Open MkFint opened 1 year ago

MkFint commented 1 year ago

If someone succeed to proceed this with R or Python code it will be very helpful.

Download historical data for 3 ETFs of your choice. You use weekly quotes, over the longest common period.

You will also build a portfolio (P) made up equally of these 3 ETFs.
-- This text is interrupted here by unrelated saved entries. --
Simulation summary

Calculations on rhombohedral YSc₂In₂N₅ (space group R3m) with GGA-PBEsol yield a formation energy of -1.1 eV per atom.

With PET-OMat-S (machine-learned potential), we obtain for tetragonal CoCuAl₃ (space group I4mm) (remark: doubtful: it relaxed to a cell whose proportions differ from the given one's by over 8%) a formation energy of -0.3 eV per atom.

With WC, we obtain for Ta2NbSbO10 (space group Cm) (remark: doubtful: it includes the strain energy of another functional's geometry) a formation energy of -2.4 eV per atom.

Calculations on cubic K₂CaPbCl₆ (space group Fm-3m) with GGA-PBEsol yield a formation energy of -1.8 eV per atom.

Calculations on trigonal GaSiO₃ (space group P-31m) with MACE-MPA-0 (machine-learned potential) yield a formation energy of -2.4 eV per atom.

Calculations on tetragonal Zr₂WAl₂ (space group P4/mbm) with HSE06 yield a formation energy of -0.3 eV per atom.

Calculations on AgKIn2O2 (space group Cm) with MS-PBEl (remark: doubtful: it includes the strain energy of another functional's geometry) yield a formation energy of -0.8 eV per atom.

Calculations on orthorhombic MgIn₂ZrN₄ (space group Pmm2) with LAK (remark: doubtful: it includes the strain energy of another functional's geometry) yield a formation energy of -0.7 eV per atom.

With optB88-vdW, we obtain for tetragonal Co₂FeSi (space group P4₂/mmc) (remark: doubtful: it includes the strain energy of another functional's geometry) a formation energy of -0.2 eV per atom. Measurements on Co2FeSi (Fm-3m) find a formation enthalpy of -154 kJ/mol (powder, 298 K, high-temperature direct synthesis calorimetry).

With OFR2, we obtain for rhombohedral CsNa₂Au₃Sb₂ (space group R-3m) (remark: doubtful: it includes the strain energy of another functional's geometry) a formation energy of -0.4 eV per atom.

Calculations on orthorhombic Pt₅Al (space group Cmmm) with r2SCAN+SOC (remark: doubtful: it includes the strain energy of another functional's geometry) yield a formation energy of -0.5 eV per atom.

With LDA, we obtain for Pd2GeSi (space group Pmma) (remark: doubtful: it includes the strain energy of another functional's geometry) a formation energy of -0.5 eV per atom.

With LDA, we obtain for tetragonal Ti₄MnPd₃ (space group P4/mmm) a formation energy of -0.5 eV per atom.

With GGA-PBEsol, we obtain for orthorhombic Rh₂Ni₃ (space group Immm) a formation energy of 0.1 eV per atom.

With GGA-PBEsol, we obtain for monoclinic Sn₂Hg₂SeTe₃ (space group C2/m) a formation energy of -0.2 eV per atom.

Calculations on tetragonal Cu₄Ag₅ (space group I4/mmm) with SevenNet-0 (machine-learned potential) yield a formation energy of 0.1 eV per atom.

Simulation summary

Compound	Space group	Case	Theory	Remark	Result
In3P2Sb	I-4m2	(100) face, 8.8 Å thick film	GGA-PBE	-	electron affinity (EA) 4.09 eV
CuPSr	P6_3/mmc	Te incorporated on the P sublattice (Te_P), 1 out of 8	DFT-LDA	doubtful	density of states within about 0.4 eV of the Fermi energy 0.233 states/eV per atom
SnGeSb4Te8	C2/m	-	HSE06@PBE	doubtful: the step to a band edge, which was taken from another method's bands, may not hold here	computed direct gap Eg,dir 0.287 eV
AsY	-	(001)-oriented film, ~12 Å thick, outermost Y replaced by Lu	r²SCAN	-	computed E_gap 0.00 eV
HgSe	P3_221	(10-10) face, 8.7 Å thick film	GGA-PBEsol	doubtful: it includes the strain energy of another functional's geometry	surface energy γ 0.46 J/m2
Al2MgS2Se2	I4_1md	neutral Al self-interstitial (Al_i), 28-atom supercell, referenced to the pure elements	GGA-PBE	doubtful: it includes the strain energy of another functional's geometry	ΔEf 3.05 eV
Li2NbO6Ta	R-3	-	GGA-PBE	-	minimum optical phonon frequency ω_min at the Γ point (imaginary modes negative) -113.7 cm⁻¹
BiP2SnSr2	P4mm	-	r²SCAN	-	VRH shear modulus G 25.35 GPa; Hill Young's modulus EH 64.11 GPa; elastic stiffness constant C11 78.98 GPa; elastic stiffness constant C12 43.12 GPa; elastic stiffness constant C13 13.66 GPa; elastic stiffness constant C33 108.9 GPa
AlO3Sc	C2/m	(100) face, 12.5 Å thick film	r²SCAN	doubtful: it includes the strain energy of another functional's geometry	surface energy γ 0.69 J/m2
CaCuF4	I4/mcm	neutral Cu vacancy, 24-atom cell	DFT-LDA	doubtful: the moment doesn't fit the electron count, so bands are partly filled on this k-mesh	computed widest gap in the density of states around EF 4.612 eV; computed HOMO-LUMO gap 0.000 eV
GaAl2As3	P3m1	(11-20) surface, 6.0 Å film	DFT-LDA	-	ionisation energy 5.48 eV
CuO2Sn	P4mm	two-dimensional (2D) nanosheet, 3-layer-thick film	PBE+D3(BJ)	-	cleaving energy 0.40 J/m2
NiPt2Te3	-	(100)-oriented film, ~8 Å thick, indexed on the ordered crystal's axes, outermost Te replaced by S	GGA-PBE	doubtful	density of states within about 0.2 eV of the Fermi energy 0.368 states/eV per atom
Li3PS3Se	Cm	Br incorporated on the Se sublattice (Br_Se), 1 out of 8	DFT-LDA	-	cell length a 7.917 Å; unit-cell parameter b 7.788 Å; lattice constant c 6.272 Å; average distance from the impurity site to the 4 nearest atoms 2.522 Å; change in average atomic volume 0.641 %
CdCl6Hf	R3	-	PBE+D3(BJ)	-	bulk modulus B0 13 GPa
Co8Nb3	C2/m	-	DFT-LDA	-	density of states within about 0.4 eV of the Fermi energy 1.307 states/eV per atom; near-EF spin polarization -28.87 %; max. atomic spin moment ms 0.769 μ_B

{"compound": "normal spinel Mg2TiO4", "space_group": "Fd-3m", "system": "on the lattice of Fe2TiO4", "method": "PET-OMat-S (machine-learned potential)", "longitudinal speed of sound in a polycrystal [km/s]": 7.717, "transverse speed of sound in a polycrystal [km/s]": 4.322, "elastic Debye temperature [K]": 634.8, "expt.": "unstrained Mg2TiO4 (spinel, Fd-3m): longitudinal speed of sound = 8.48 km/s (polycrystal), transverse speed of sound = 4.67 km/s (polycrystal)"}
{"compound": "gamma-nickel", "method": "SevenNet-0 (machine-learned potential)", "longitudinal speed of sound in a polycrystal [km/s]": 6.095, "transverse speed of sound in a polycrystal [km/s]": 3.034, "elastic Debye temperature [K]": 459.1, "expt.": "longitudinal speed of sound = 5814 m/s (293 K, unmagnetised, hard), transverse speed of sound = 3 km/s (298 K), Debye temperature = 390 K (295 K)"}
{"compound": "Cd2V2O7 (cadmium pyrovanadate)", "space_group": "No. 227", "method": "PET-OMat-S+D3(BJ) (machine-learned potential)", "longitudinal speed of sound in a polycrystal [km/s]": 7.092, "transverse speed of sound in a polycrystal [km/s]": 3.916, "elastic Debye temperature [K]": 576.2}
{"compound": "B1 lithium chloride", "method": "PET-OMAD-S (machine-learned potential)", "longitudinal speed of sound in a polycrystal [km/s]": 5.484, "transverse speed of sound in a polycrystal [km/s]": 3.283, "elastic Debye temperature [K]": 427.1, "expt.": "longitudinal speed of sound = 5.26 km/s (NaCl structure, polycrystal, derived from elastic constants and density, VRH average), transverse speed of sound = 3.046 km/s (rock salt, 295 K, Hill average of measured single-crystal constants, ultrasonic pulse), Debye temperature = 422 K (calorimetric, low-temperature limit)"}
{"compound": "rock salt indium mononitride", "method": "DFT-PBEsol", "longitudinal speed of sound in a polycrystal [km/s]": 6.140, "transverse speed of sound in a polycrystal [km/s]": 3.516, "elastic Debye temperature [K]": 501.1, "density of states within about 0.2 eV of the Fermi level [states/eV per atom]": 0.009, "expt.": "InN (P63mc): Debye temperature = 660 K (calorimetric, fit over narrow temperature range, heat capacity Debye fit)"}
{"compound": "YP", "space_group": "Fm-3m", "method": "MACE-MPA-0 (machine-learned potential)", "longitudinal speed of sound in a polycrystal [km/s]": 6.355, "transverse speed of sound in a polycrystal [km/s]": 3.774, "elastic Debye temperature [K]": 439.0}
{"compound": "VTaO4", "space_group": "No. 65", "system": "keeping the CrTaO4 lattice", "method": "DFT-PBE", "longitudinal speed of sound in a polycrystal [km/s]": 6.793, "transverse speed of sound in a polycrystal [km/s]": 3.433, "elastic Debye temperature [K]": 513.8}
{"compound": "rock-salt SnSe", "space_group": "Fm-3m", "method": "DFT (LDA)", "longitudinal speed of sound in a polycrystal [km/s]": 4.105, "transverse speed of sound in a polycrystal [km/s]": 2.380, "elastic Debye temperature [K]": 266.6, "expt.": "SnSe (Pnma): transverse speed of sound = 1250 m/s, or 1.25 km/s (ultrasonic pulse echo), Debye temperature = 142 K (300 K, from elastic constants, derived from sound speeds along b, ultrasonic pulse-echo); SnSe (α, Pnma): longitudinal speed of sound = 2.717 km/s"}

Warning: choose ETFs that have been listed for at least 10 years and that are not too correlated with each other.

### Exercise 1

a- Present in a few lines the characteristics of the ETFs selected and of the portfolio P. Specify the calculation made to constitute the portfolio P. b- Represent graphically the evolution of the value of your ETFs and of the portfolio P, by normalizing the initial value to 100 euros (or $ in the case of listing on the US market).

### Exercise 2

The following calculations will apply to weekly geometric returns (not annualized). a- Calculate the descriptive statistics of the yields. b- Apply the Jarque-Bera normality test. c- Represent the autocorrelation function of returns. d- Calculate the matrix of correlations of the returns of the 3 ETFs and of the portfolio P. e- Calculate the approximate expectation-utility to order 4 of a logarithmic utility function for the 3 ETFs and the portfolio P.

### Exercise 3

a- Calculate the VaR at 90% for a horizon of 5 business days (1 week) using 3 methods: historical, Normal and Corrected (Cornish-Fisher) assuming an exposure of 20,000 euros. Calculate the Normal VaR at 90% for a horizon of 15 business days (3 weeks). b- Calculate the 90% CVaR (or Expected Shortfall) for a horizon of 5 business days (1 week) using 3 methods: historical, Normal and Corrected (Cornish-Fisher) assuming an exposure of 20,000 euros.